## Reading text:

━━━━━━━━━━━━━━━━━━━━━━━━━━━━━━

2016-01-09 mrr-auto-replace

It is often the case that I need to do some heavy search-and-replace in LaTeX files. Usually, this is when I get a file from someone else, and the person who wrote it does not know LaTeX very well. Fortunately, the errors in such files are usually quite predictable and repeatable. For instance, a very common problem is using $$...$$ instead of \[...\] (or other constructs), or {\em ...} instead of \emph{...}, or messing up with dashes, etc.

Some of these errors are quite easy (and safe) to correct automatically. For example, if the file compiles at all, it is fairly safe to assume that the double dollar signs are correctly paired up, so we may replace every other of them with \] and the rest with \[.

━━━━━━━━━━━━━━━━━━━━━━━━━━━━━━

## Your task:
Which very common problems does the post on search-and-replace in LaTeX files name after the words "For instance"? List all three.

## Data for analysis:
━━━━━━━━━━━━━━━━━━━━━━━━━━━━━━

Relaxed structures: CaCu2O2

A uniaxial stress strained CaCu2O2 along [110]. Positive strain is tensile. Indices refer to the conventional cell of the ordered crystal (I41/amd). The atoms and the rest of the lattice relaxed, so that the only stress is the imposed one.

CaCu2O2 (I41/amd), relaxed in LDA (SIESTA):
{"group": "I4_1/amd", "origin": 2, "cell": {"a": 5.065, "c": 9.493}, "sites": [["Ca", "4b", 0, 0.25, 0.375], ["Cu", "8c", 0, 0, 0], ["O", "8e", 0, 0.25, 0.14]]}

CaCu2O2 (I41/amd), -1.6% uniaxial strain along [110], relaxed in r2SCAN (VASP):
{"group": "Fddd", "origin": 2, "cell": {"a": 7.294, "b": 7.453, "c": 9.581}, "sites": [["Ca", "8b", 0.125, 0.125, 0.625], ["Cu", "16c", 0, 0, 0], ["O", "16g", 0.125, 0.125, 0.3867]]}

CaCu2O2 (I41/amd), -1.6% uniaxial strain along [110], relaxed in PBE (Quantum ESPRESSO) (doubtful):
{"group": "Fddd", "origin": 2, "cell": {"a": 7.428, "b": 7.585, "c": 9.541}, "sites": [["Ca", "8b", 0.125, 0.125, 0.625], ["Cu", "16c", 0, 0, 0], ["O", "16g", 0.125, 0.125, 0.3865]]}

CaCu2O2 (I41/amd), -1.6% uniaxial strain along [110], relaxed in LDA (SIESTA):
{"group": "Fddd", "origin": 2, "cell": {"a": 7.049, "b": 7.213, "c": 9.519}, "sites": [["Ca", "8b", 0.125, 0.125, 0.625], ["Cu", "16c", 0, 0, 0], ["O", "16g", 0.125, 0.125, 0.3903]]}

CaCu2O2 (I41/amd), -0.8% uniaxial strain along [110], relaxed in r2SCAN (VASP):
{"group": "Fddd", "origin": 2, "cell": {"a": 7.353, "b": 7.432, "c": 9.564}, "sites": [["Ca", "8b", 0.125, 0.125, 0.625], ["Cu", "16c", 0, 0, 0], ["O", "16g", 0.125, 0.125, 0.3865]]}

CaCu2O2 (I41/amd), -0.8% uniaxial strain along [110], relaxed in PBE (Quantum ESPRESSO) (doubtful):
{"group": "Fddd", "origin": 2, "cell": {"a": 7.489, "b": 7.566, "c": 9.522}, "sites": [["Ca", "8b", 0.125, 0.125, 0.625], ["Cu", "16c", 0, 0, 0], ["O", "16g", 0.125, 0.125, 0.3863]]}

CaCu2O2 (I41/amd), -0.8% uniaxial strain along [110], relaxed in LDA (SIESTA):
{"group": "Fddd", "origin": 2, "cell": {"a": 7.106, "b": 7.187, "c": 9.506}, "sites": [["Ca", "8b", 0.125, 0.125, 0.625], ["Cu", "16c", 0, 0, 0], ["O", "16g", 0.125, 0.125, 0.3902]]}

CaCu2O2 (I41/amd), +0.8% uniaxial strain along [110], relaxed in r2SCAN (VASP):
{"group": "Fddd", "origin": 2, "cell": {"a": 7.393, "b": 7.472, "c": 9.529}, "sites": [["Ca", "8a", 0.125, 0.125, 0.125], ["Cu", "16d", 0, 0, 0.5], ["O", "16g", 0.125, 0.125, 0.3639]]}

CaCu2O2 (I41/amd), +0.8% uniaxial strain along [110], relaxed in PBE (Quantum ESPRESSO) (doubtful):
{"group": "Fddd", "origin": 2, "cell": {"a": 7.531, "b": 7.61, "c": 9.486}, "sites": [["Ca", "8a", 0.125, 0.125, 0.125], ["Cu", "16d", 0, 0, 0.5], ["O", "16g", 0.125, 0.125, 0.3641]]}

CaCu2O2 (I41/amd), +0.8% uniaxial strain along [110], relaxed in LDA (SIESTA):
{"group": "Fddd", "origin": 2, "cell": {"a": 7.14, "b": 7.221, "c": 9.478}, "sites": [["Ca", "8a", 0.125, 0.125, 0.125], ["Cu", "16d", 0, 0, 0.5], ["O", "16g", 0.125, 0.125, 0.3602]]}

CaCu2O2 (I41/amd), +1.6% uniaxial strain along [110], relaxed in r2SCAN (VASP):
{"group": "Fddd", "origin": 2, "cell": {"a": 7.374, "b": 7.531, "c": 9.512}, "sites": [["Ca", "8a", 0.125, 0.125, 0.125], ["Cu", "16d", 0, 0, 0.5], ["O", "16g", 0.125, 0.125, 0.3641]]}

CaCu2O2 (I41/amd), +1.6% uniaxial strain along [110], relaxed in PBE (Quantum ESPRESSO) (doubtful):
{"group": "Fddd", "origin": 2, "cell": {"a": 7.517, "b": 7.67, "c": 9.467}, "sites": [["Ca", "8a", 0.125, 0.125, 0.125], ["Cu", "16d", 0, 0, 0.5], ["O", "16g", 0.125, 0.125, 0.3643]]}

CaCu2O2 (I41/amd), +1.6% uniaxial strain along [110], relaxed in LDA (SIESTA):
{"group": "Fddd", "origin": 2, "cell": {"a": 7.116, "b": 7.278, "c": 9.464}, "sites": [["Ca", "8a", 0.125, 0.125, 0.125], ["Cu", "16d", 0, 0, 0.5], ["O", "16g", 0.125, 0.125, 0.3604]]}

CaCu2O2 (I41/amd), +1.6% uniaxial strain along [110], other dimensions held, relaxed in r2SCAN (VASP):
{"group": "Fddd", "origin": 2, "cell": {"a": 7.413, "b": 7.531, "c": 9.547}, "sites": [["Ca", "8a", 0.125, 0.125, 0.125], ["Cu", "16d", 0, 0, 0.5], ["O", "16g", 0.125, 0.125, 0.3645]]}

CaCu2O2 (I41/amd), +1.6% uniaxial strain along [110], other dimensions held, relaxed in PBE (Quantum ESPRESSO) (doubtful):
{"group": "Fddd", "origin": 2, "cell": {"a": 7.549, "b": 7.67, "c": 9.504}, "sites": [["Ca", "8a", 0.125, 0.125, 0.125], ["Cu", "16d", 0, 0, 0.5], ["O", "16g", 0.125, 0.125, 0.3647]]}

CaCu2O2 (I41/amd), +1.6% uniaxial strain along [110], other dimensions held, relaxed in LDA (SIESTA):
{"group": "Fddd", "origin": 2, "cell": {"a": 7.164, "b": 7.278, "c": 9.493}, "sites": [["Ca", "8a", 0.125, 0.125, 0.125], ["Cu", "16d", 0, 0, 0.5], ["O", "16g", 0.125, 0.125, 0.3608]]}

━━━━━━━━━━━━━━━━━━━━━━━━━━━━━━

## Response:
- using $$...$$ instead of \[...\] (or other constructs)
- using {\em ...} instead of \emph{...}
- messing up with dashes